The competition brought together learners from 12 public non-fee-paying high schools at City Power’s head office in Reuven, where they presented energy-saving and renewable energy projects over two days on 12 and 15 June.
The learners impressed adjudicators with a practical demonstration of piezoelectricity, a technology that converts pressure and movement into electrical energy. Their model reimagined Johannesburg’s busy Bree Street with piezoelectric materials embedded beneath the road surface, showing how passing vehicles could generate electricity to power lights and other systems.

City Power spokesperson, Isaac Mangena said the competition showed that young people were not only learning about energy efficiency, but were already thinking seriously about solutions to South Africa’s energy challenges: “The future of South Africa’s energy solutions lies firmly in the hands of Johannesburg’s youth.”

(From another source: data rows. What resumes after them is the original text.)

Compound & Case & Method & Remark & Result \\
\hline
the second intermediate in the aqueous cleavage of the Si-N bond of Si(NHSiH3)(OSiH3)(OH)-NHSiH3 (a cluster model of silicon oxynitride) by HF2⁻ & 3 further explicit waters, etchant at 1 mol/L, associative path; at this point: adduct & B3LYP-D4/C-PCM & - & silicon–nitrogen separation along the bond to the leaving group 1.728 Å; new Si–F bond length 1.722 Å; angle between the newly bound group and the leaving group at the reaction center 90 ° \\
the gas-phase reaction BiH2I → BiH2 + I & - & a collision-limit estimate on ωB97M(2)//PBE0-D3(BJ) & not checked against measurements & upper limit of log10 k∞ (k∞ in s⁻¹) at 200 °C -5.8; upper limit of log10 k∞ (k∞ in s⁻¹) at 300 °C -2.1; upper limit of log10 k∞ (k∞ in s⁻¹) at 400 °C 0.5 \\
substitutional Ga on one Si site 2.7 Å below the Si-terminated IrSi(011) surface & crystal axes b, a, c in order of increasing length & rev-vdW-DF2 & - & perpendicular height of gallium measured from the outermost atoms of the clean surface -2.59 Å; Ga displacement from the ideal lattice site 0.12 Å; r(Ga–nearest Ir) 2.49 Å; r(Ga–nearest Si) 2.79 Å; partial charge on Ga from Bader analysis 0.72 e; max. host atom displacement 0.21 Å \\
non-crystalline In-Zn oxide of metal composition In:Zn = 5:1 & In atom (bonded to 6 O; 3.54 Å from the defect) at interstitial H (charge +1; as a hydroxyl; nearest metals In at 2.6 Å, In at 2.7 Å, In at 2.9 Å, In at 3.0 Å and In at 3.2 Å) & LAK on r2SCAN geometries & such values missed their lab check, which had only other elements; a learned potential made the glass & C_Q (e²qQ/h) of ¹¹⁵In 225 MHz \\
amorphous Al$_{2}$O$_{3}$ surface bearing 7.2 OH groups per nm² & reaction O-H* + MoCl5 → O-MoCl4* + HCl at a full inhibitor layer of ethanethiol (bound by EtSH + OH* → C2H5S* + H2O; 4.5 per nm²), simulation cell cross-section 1.11 nm² & HSE06-D3(BJ)//r2SCAN+rVV10 & not checked against measurements; an unconfirmed saddle; one patch of a glass that a learned potential made; the slab has a lower form & transition-state level, with the zero of energy at the separated reactants 0.85 eV; activation barrier relative to the adsorbed state 2.16 eV; shift of the transition-state energy by the inhibitor, inhibited less uninhibited surface, each at its best site 2.30 eV \\
clean AlN(0001)-2×2 with Al adatoms & reaction C3H8(g) → CH(CH3)2* + H* (dissociative adsorption; CH(CH3)2 goes to the Al rest atom and H to the Al adatom) at an adatom and the nearest rest atom (bare Al and bare Al), 1.00 nm² cell & r2SCAN+rVV10 & - & ΔZPE‡ (transition state minus adsorbed state) -0.20 eV; difference in zero-point energy between the transition state and the separated reactants -0.19 eV; zero-point correction to E$_{ads}$ before reaction 0.01 eV; ZPE correction to the reaction energy, separated reactants → product -0.09 eV \\
amorphous SiO2 with 4.1 OH per nm² & band of the O-H stretch of weakly hydrogen-bonded OH bonded to Si (one mode per cell) at the reacting site after the step O-H* + SiMe3Cl → O-SiMe3* + HCl, 1.5 nm² cell & r2SCAN+rVV10 & such values missed their lab check in r2SCAN+rVV10; one small patch, and a learned potential made the glass; the product may have lower forms; rough for a hydrogen-bonded group & 0→1 transition wavenumber (Morse oscillator estimate) 3585 1/cm \\
reaction Co(CO)3(NO)* → Co(CO)3* + NO* on Co/Si-terminated CoSi(100) precovered with 6.8 Cl per nm² & cell cross-section 1.17 nm^2 & harmonic transition-state theory on rev-vdW-DF2 & this method missed its lab check on clean surfaces' barriers; the surface itself rearranges; the layer rearranges into a higher form than its reference, and a lower one may exist; may be too fast, as any rise to the separated fragments isn't counted & decadic logarithm of the reactive sticking coefficient at 300 °C in the absence of blocking by the layer -6.8 \\
fluorinated anatase TiO2(001), with 4.7 terminal F per nm² & etch step *TiF + *O + HF(g) + H2O(g) → *TiF-F + *O-H + H2O(g) (HF splitting its H-F bond over TiF and O, with H2O as the proton's relay), 1.28 nm^2 surface supercell & transition-state theory on r2SCAN+rVV10 & not checked against measurements; a barrierless path may exist; a higher saddle may lie on the way; the products lie above the transition state; the saddle covers only a later part of the step & lg k from the beginning of the path, k in s⁻¹, at 25 °C 11.4; lg k from the beginning of the path, k in s⁻¹, at 250 °C 11.8; lg k from the beginning of the path, k in s⁻¹, at 600 °C 12.0 \\
net ALD cycle RhCl(CO)2 (g) + 1/6 Al(CH3)3 (g) → Rh (s) + 1/6 AlCl3 (g) + 1/2 CH3Cl (g) + 2 CO (g) & - & optB88-vdW//rev-vdW-DF2 & this method missed its lab check, putting depositions too far uphill & electronic energy change of the reaction, ΔE 0.04 eV; Δ$_{r}$G at 200 °C, p$_{i}$ = 1 bar for every gas -0.85 eV; Δ$_{r}$G at 300 °C, p$_{i}$ = 1 bar for every gas -1.02 eV; Δ$_{r}$G at 400 °C, p$_{i}$ = 1 bar for every gas -1.19 eV \\
a-Al$_{2}$SiO$_{5}$ & reaction Al-O + HF → Al-F + H-O of one molecule with one Al-O bond, 3 typical bonds, averaged & r2SCAN+rVV10 & this method missed its lab check on reaction energies; a learned potential made the glass; the search is unsure in glasses with a metal; many such bonds gave no path; at some sites the attacked bond doesn't fully break & overall reaction energy from the free gas molecule and guest-free glass to the product (negative if downhill) -0.21 eV \\
gaseous SiF3(Me-amd) & Me-amd: N,N'-dimethylacetamidinato & PBE0-D3(BJ) & - & min. d(Si-F) (central atom–ligand) 1.597 Å; longest Si-F bond length, centre to ligand 1.618 Å; min. d(Si-N) (central atom–ligand) 1.788 Å; longest Si-N bond length, centre to ligand 1.984 Å; intrinsic atomic orbital charge on the central Si 1.92 e; q$_{Bader}$(Si), central atom 3.29 e \\
gas-phase reaction e + ZnCl(OCH$_{2}$CF$_{3}$) → OCH$_{2}$CF$_{3}$⁺ + ZnCl⁻ + e (ion-pair formation, rearranged cation) & - & B2GP-PLYP-D3(BJ)//ωB97X-D3(BJ) & not checked against measurements & thermodynamic threshold (T = 0 K) 9.45 eV \\
gas-phase EI fragmentation pathway CFCl$_{2}$Br + e⁻ → CCl$_{2}$Br + F⁺ + 2e⁻ & - & B2GP-PLYP-D3(BJ)//ωB97X-D3(BJ) & this method's mean absolute error is over its lab check's limit & thermodynamic threshold (T = 0 K) 21.73 eV \\
MoI$_{2}$* dissociation to MoI* + I* at the (111) surface of molybdenum & - & optB88-vdW//rev-vdW-DF2 & this method puts whole depositions too far uphill & ΔE$_{rxn}$ (species adsorbed separately) -0.05 eV \\
the gas-phase dissociation Ta(NtBu)(NEtMe)2⁺ (rearranged) → Ta(NEtMe)2 + NtBu⁺ (rearranged) & - & ωB97M-V//ωB97X-D3(BJ) & not checked against measurements & dissociation energy at 0 K 6.13 eV \\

For Fred Norman Secondary School, the focus was on showing how a city’s existing movement could become part of the energy solution. The team’s model demonstrated how the pressure from vehicles compressing piezoelectric disks could generate electric charges and light up LED displays.
Mangena said the learners arrived “prepared and passionate”, with projects that demonstrated “not only technical ingenuity but also a deep understanding of Johannesburg’s energy landscape”.
The Fred Norman team’s idea stood out because it applied clean-energy thinking to everyday urban life. The learners suggested that piezoelectric technology could be used in busy areas such as roads, malls, schools and shopping centres.
Mangena said the competition had confirmed that Johannesburg’s classrooms were already producing ideas that could help address the country’s energy challenges.
“This year’s EEDSM Schools Competition has done more than identify promising projects; it has confirmed that Johannesburg’s classrooms are already generating the ideas and determination needed to overcome the country’s energy challenges,” he said.
The Fred Norman learners’ achievement adds to a growing wave of science excellence coming from Ennerdale schools. Earlier this year, Daleview Secondary School learner Nkateko Moyane was selected to represent South Africa at the IRIS Global Symposium in India for his environmental science project, ECOHARVEST, which explores using plants to remove heavy metals from contaminated soil and mining wastewater. Ennerdale Secondary School’s Naftal Khoza also flew the community’s flag high after winning a Silver medal at the Beijing Youth Science Creation Competition in China, proving that learners from Ennerdale are making their mark nationally and internationally in science and innovation.